Mort by Terry Pratchett
My rating: 4 of 5 stars
Mort (first published 1987) is the first Death novel in Terry Pratchett's discworld series. The book follows Mort, a youth consisting mostly of elbows and knees whom his parents send to seek apprenticeship. None of the regular people want him, but just when he is about to give up, Death enters the scene. His offer is reasonable, especially for a boy like Mort, who is eager to learn the secrets of the universe.
Death takes him shopping in the big city before they settle down at his realm outside of time. There, Mort meets Albert, Death's faithful servant, and Ysabell, Death's daughter (adopted). They don't get along all that well, like teenagers of opposed sexes often do, but Mort is busy taking care of Binky, the horse, and accompanying Death on Duty anyway.
When Death decides to take a few days off, it's Mort's turn to take care of the Duty, and he massively fails when confronted with a beautiful princess and her assassin. He kills the assassin instead of letting the girl die, causing reality to break apart, while Death is busy learning how to be more human and less anthropomorphic personification. With only Ysabell and maybe Albert as support, Mort has to decide if and how to make up for his mistake.
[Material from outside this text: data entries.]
Computed values

According to SevenNet-l3i5 (machine-learned potential), BP3Ta8 (P422) has a cell volume per atom of 15.2 Å3/atom.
Simulation summary

Task: estimate the DFT (PBEsol) result for Ti$_{2}$CuC [P6$_{3}$/mmc, no. 194].
Answer: elastic constant C33 191.1 GPa, elastic constant C44 11.53 GPa, Poisson's ratio (Hill average) 0.411, longitudinal speed of sound in a polycrystal 5.688 km/s, transverse speed of sound in a polycrystal 2.210 km/s and elastic Debye temperature 320.4 K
{"formula": "hexagonal BN", "xc": "GFN1-xTB (tight binding)", "V/N [Å³/atom]": 9, "observed": "volume = 9.04 Å³/atom (diffraction)"}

HSE06 predicts that tetragonal Rb2MgCrF6 (#123) has a calculated band gap of 2.99 eV. HSE06 gives cubic CsMgNbO4 (#216) a calculated band gap of 5.57 eV. r²SCANh predicts that rhombohedral AlSbTe (#146) has a calculated band gap of 2.32 eV. HSEsol predicts that monoclinic LuScCl3 (#12) has a calculated band gap of 1.25 eV. HSE06 gives hexagonal TmAgTe2 (#186) (remark: 4f levels left out) a calculated band gap of 1.71 eV. DD-r²SCANH with spin-orbit coupling predicts that LiAgTe2F10 (C2) has a calculated band gap of 8.14 eV. HSE06 predicts that monoclinic Na2Ag(CN)3 (#8) has a calculated band gap of 3.84 eV. r2SCAN gives rhombohedral Ti2CO (#166) a calculated band gap of 0.00 eV. HSE06 gives SrBeGe2S6 (I4/mcm) a calculated band gap of 3.17 eV. r²SCAN+rVV10 predicts that monoclinic MnVO3 (#9) has a calculated band gap of 0.00 eV. HSE06 gives monoclinic Be3HCl5 (#9) a calculated band gap of 7.67 eV. r²SCAN+U gives orthorhombic Fe3F8 (#65) a calculated band gap of 0.53 eV.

Calculated properties

Crystal & Symmetry & System & Method & Remark & Result \\
\hline
PbMg4SeTe4 & I4/mmm & at 6 GPa & PBEsol & doubtful: two programs disagree under PBEsol & average high-frequency dielectric constant 12.59; long-wavelength refractive index n∞ averaged over polarisation directions 3.548 \\
Mo3Nb2Ti & Cmm2 & (100) biaxial strain, ε = +1.2% & LDA & - & electronic DOS in a window of about ±0.2 eV centered on the Fermi energy 1.061 states/eV per atom \\
EuOCl & R-3m & - & PBEsol & doubtful & c 28.71 Å \\
GaInAuCa & C2/m & - & HSE06 & - & calculated E_gap 0.0 eV \\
| crystal | case | method | remark | quadrupole coupling C_Q of ¹⁷O [MHz] |
|---|---|---|---|---|
| glassy InGaZnO4 | O atom (bonded to 3 In and 1 Zn at 1.94 to 2.34 Å), quenched structure 7, no defects | r2SCAN with semicore states | such values missed their lab check; a learned potential made the glass; the sign means little, as η is near 1 | -2.47 |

DFT results

Crystal  Space group  Theory  Remark  ΔE relative to the Pmm2 ordered structure (56% unlike pairs) [meV/atom]
Cu4Ge2Se3S3  Pm  DFT-HSE06  doubtful: it includes the strain energy of another functional's geometry  250.1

Calculated properties

PBEsol run on tetragonal PdO (P42/mmc), at 10 GPa (remark: without LO-TO splitting) finished: highest Γ-point phonon frequency = 645 cm-1; vs experiment: PdO (P42/mmc) at ambient pressure: highest zone-centre phonon 651 cm⁻¹ (single crystal, polarized Raman scattering)
PBE run on HfWCN (P3m1, no. 156) finished: average volume per atom = 11.3 Å³/atom
PBEsol run on ordered Ba0.75Sr0.25 (Fm-3m, no. 225) finished: density of states N(E) averaged over approximately E_F ± 0.4 eV = 1.440 states/eV per atom, arithmetic mean of the Voigt and Reuss shear moduli = 6.16 GPa, Young's modulus (Voigt–Reuss–Hill average) = 15.34 GPa, maximum phonon frequency at Γ (simulation cell) = 85.15 cm-1, enthalpy of mixing ΔH_mix with respect to pure Im-3m barium and Im-3m strontium = 3.794 meV atom⁻¹, ν_VRH = 0.245
PET-OMat-S (machine-learned potential) run on WTiN (Pmn2_1, no. 31) finished: bulk modulus B = 259 GPa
crystal, case, method, TS C···H distance (bond cleavage) [Å], "rigid-slab imaginary frequency at the first-order saddle point, given as a positive number [cm^-1]", net Bader charge of the adsorbate at the transition state [e], ΔZPE‡ (forward) [eV]
the reaction Ru(Me-amd)2* → Ru(CH3NC(CH3)NCH2)(Me-amd)* + H* on Ru(10-11), "Me-amd: N,N'-dimethylacetamidinate", rev-vdW-DF2, 1.54, 923, -0.87, -0.16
1. LaBiFe2O6 in P4/mmm, no. 123: DFT-PBEsol magnetic moment 0.6 μB per atom
2. MgCr2Se4 in Fd-3m, no. 227, at a pressure of 5 GPa: DFT-PBE magnetic moment 0.9 μB per atom
3. Ba2HfVO6 in P4/mmm, no. 123: rSCAN magnetic moment 0.1 μB per atom
4. α-Fe2O3 in R-3c, +4.5% biaxial strain in the (0001) plane, other dimensions held: DFT-PBE magnetic moment 0.0 μB per atom [experiment: unstrained Fe2O3 (α (hematite), R-3c): saturation moment per atom = 0.002 μB (in a saturating field, along perpendicular to [111], weak ferromagnetic moment of canted antiferromagnet)]
5. Cd3Cu4O7 in Imm2, no. 44: AM05+U magnetic moment 0.2 μB per atom
6. Fe4AsPCl2 in P4mm, no. 99: DFT (LDA) magnetic moment 1.1 μB per atom
7. CuV2O6 (copper(II) metavanadate) in P-1, no. 2, (010) in-plane biaxial strain of -1.5%: DFT-PBEsol magnetic moment 0.1 μB per atom
8. FePt3 in P4/mmm, no. 123, uniaxially strained by +1.6% along [001], zero transverse strain: DFT-PBEsol magnetic moment 0.0 μB per atom [experiment: unstrained Fe0.25Pt0.75 (alloy, Fm-3m): saturation moment per atom = 0.94 μB (4.2 K, magnetization)]
9. Co2AlO4 in Fd-3m: AM05 magnetic moment 1.0 μB per atom
10. ZrCrN2 in P4/mmm, no. 123, +2.25% biaxial strain in (001), no Poisson relaxation: DFT-PBE magnetic moment 0.8 μB per atom
11. MnCo2Ni in Pmm2, no. 25: DFT (LDA) magnetic moment 1.2 μB per atom
12. Fe2PtNi in Pmmm, no. 47, (010) in-plane biaxial strain of +0.8%: LAK magnetic moment 1.8 μB per atom
13. Sr2MnGe3 in Pnnm, no. 58: DFT-PBE magnetic moment 0.0 μB per atom
14. TiTaO4 in I-4m2, no. 119, uniaxially strained by +1.5% along [100]: DFT-PBE magnetic moment 0.1 μB per atom
15. Fe8Co7Ni in P4/mmm, no. 123, (001) in-plane biaxial strain of +1%: DFT-PBE magnetic moment 2.2 μB per atom
16. Nb2WVO8 in Cmm2, no. 35, -4.5% biaxial strain in (001), no Poisson relaxation: HSEsol magnetic moment 0.2 μB per atom
17. MnCoPd3Cu3 in P-4m2, no. 115: DFT-PBE magnetic moment 0.8 μB per atom
18. FePt (iron platinum) in R-3m, no. 166: DFT-PBEsol magnetic moment 1.6 μB per atom [experiment: FePt (P4/mmm): saturation moment per atom = 1.7 μB (magnetization)]
19. Na3SbFe2O6 in C2/m, no. 12: DFT (r2SCAN) magnetic moment 0.0 μB per atom
20. MnZnOTe in P3m1, +2% biaxial strain in the (0001) plane: DFT (r2SCAN) magnetic moment 1.3 μB per atom
21. SnPt2ReS8 in Cm, no. 8: rVV10 magnetic moment 0.1 μB per atom
22. BaSrFeBiSe6 in F-43m, no. 216, at a pressure of 1.5 GPa: DFT-PBEsol magnetic moment 0.3 μB per atom
23. NaV2O5 in Pmmn, no. 59, input structure: Pmmn, No. 59: DFT-PBEsol magnetic moment 0.1 μB per atom
24. MnTe2 (manganese ditelluride) in Pa-3, no. 205, (110) in-plane biaxial strain of +3%: rev-vdW-DF2 magnetic moment 1.1 μB per atom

Simulation summary

inverse Heusler Fe2CoSi [F-43m] (+2% biaxial strain in the (001) plane) was studied in GAM, where its net magnetic moment μ equals 1.49 μ_B/atom. In experiments on unstrained Fe2CoSi (F-43m), the saturation moment per atom is 1.22 μB (polycrystal, 5 K, SQUID magnetometry at 5 T).

Within r2SCAN meta-GGA, ordered Hf<sub>0.5</sub>Ti<sub>0.5</sub>CrN [#6] (+0.75% [100]/[010] shear strain) is found to have a net magnetic moment μ of 0.35 μ_B/atom.

Nb<sub>2</sub>FeCa<sub>3</sub>O<sub>9</sub> [#164] was studied in AM05, where its net magnetic moment μ equals 0.27 μ_B/atom.

Within DFT (PBEsol), Fe<sub>2</sub>SrSe<sub>6</sub> [#162] (remark: doubtful: the cell's symmetry or starting geometry may have kept it from a lower structure) is found to have a net magnetic moment μ of 0.18 μ_B/atom.

Within DFT (PBEsol), CrRuSb<sub>2</sub> [#26] (AFM ↑↑↓↓) is found to have a net magnetic moment μ of 0.00 μ_B/atom.

Ga<sub>2</sub>Rh<sub>4</sub>CrMg [#123] was studied in DFT-LDA, where its net magnetic moment μ equals 0.00 μ_B/atom.

Re2Se3Te [P-6m2] was studied in DFT-LDA, where its net magnetic moment μ equals 0.00 μ_B/atom.

CaLaIrCo [Amm2] was studied in DFT (PBEsol), where its net magnetic moment μ equals 0.16 μ_B/atom.

BaCrPO6 [P312] (on the lattice of BaMoPO6) was studied in WC, where its net magnetic moment μ equals 0.11 μ_B/atom.

Within MS0, SnNi<sub>6</sub>Cr [#123] is found to have a net magnetic moment μ of 0.65 μ_B/atom.

V<sub>2</sub>ErCs<sub>3</sub>O<sub>8</sub> [#164] was studied in r2SCAN+SOC, where its net magnetic moment μ equals 0.21 μ_B/atom.

CrTi3P4 [P2/m] was studied in HSE06 hybrid DFT (remark: not the ground state), where its net magnetic moment μ equals 0.45 μ_B/atom.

I've long been a fan of the Death of the discworld and therefore enjoyed reading Mort immensely. The story is filled with interesting characters like the princess Keli, a young wizard called Cutwell, and of course Death, Albert, Ysabell and Mort himself. Guest stars, by the way, include the wizard Rincewind and the librarian of Unseen University.
The novel offers an appealing storyline, throughout which we can watch Mort - and partly also Ysabell - grow up. It ends in a furious battle of life and death between Mort and Death, but the outcome will of course not be revealed here. Let me just say that it came as a surprise, but at the same time didn't surprise me at all.
If you are a fan of humorous fantasy stories flavoured with a young love story, you could definitely read this book and not be disappointed.
There is one thing, though, caused by the British Books Challenge 2012 and my goal to read all discworld novels, that is starting to annoy me. In Mort alone were at least three mentions of the slow light of the discworld. This was also mentioned in all previous books, and I really, really want to say "Yes, I know, stop telling me!" So, maybe it's a good thing I'm having an unplanned hiatus at the moment, reading K.J. Bennett's Pike's Quest, which I got for free last week. Since the author is British, expect a review of that next!